Vancouver's Real Estate Market More Normal In 2017 But Prices Are Up: Real Estate Board

Sales were down from 2016 and 2015's sizzling pace.

THE CANADIAN PRESS/Jonathan Hayward
A real estate sold sign is shown outside a house in Vancouver, Tuesday, Jan.3, 2017.

VANCOUVER — The Real Estate Board of Greater Vancouver says home sales across Metro Vancouver were more "historically normal" in 2017, although the number of transactions was still the third highest in the past decade.

Sales of detached homes, townhomes and apartments in Metro Vancouver reached 35,993 in 2017, off 9.9 per cent compared with 2016 and down 15 per cent from 2015's sizzling pace.

The benchmark price for all residential properties was $1,050,300, a 15.9 per cent jump compared with December 2016.

A key aspect of last year's housing market was a marked decline in the number of available listings, a trend the board has said can put upward pressure on home prices.

Board president Jill Oudill says 54,655 properties were listed for sale in 2017, a dip of 5.1 per cent from the year earlier.

"Metro Vancouver home sales were the third highest we've seen in the past ten years while the home listings total was the second lowest on record for the same period," Oudill says in a news release.

She also says market activity across the Vancouver region differed considerably in 2017 based on property type.

"Competition was intense in the condominium and townhome markets, with multiple offer situations becoming commonplace," says Oudill, noting the market for detached homes was more balanced, giving buyers more selection and more time to make decisions.

Homebuyers urged to get pre-approval before offers


The real estate board says the benchmark price of condominiums leaped 25.9 per cent in Metro Vancouver last year, while townhomes increased 18.5 per cent and the price for detached homes climbed 7.9 per cent.

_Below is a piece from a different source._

Output of a DFT surrogate for materials that may not exist

* monolayer BiOI on Ti3C2Cl2: ML-r2SCAN+rVV10 work of separation without relaxation 0.22 J/m²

Looking ahead to 2018, Oudill says only time will tell how the market will react to several significant regulatory changes, and she urged home buyers to obtain pre-approval before making any offer.

"Realtors are working with their clients to help them understand how changing interest rates and the federal government's new mortgage qualifications could affect their purchasing power," she says.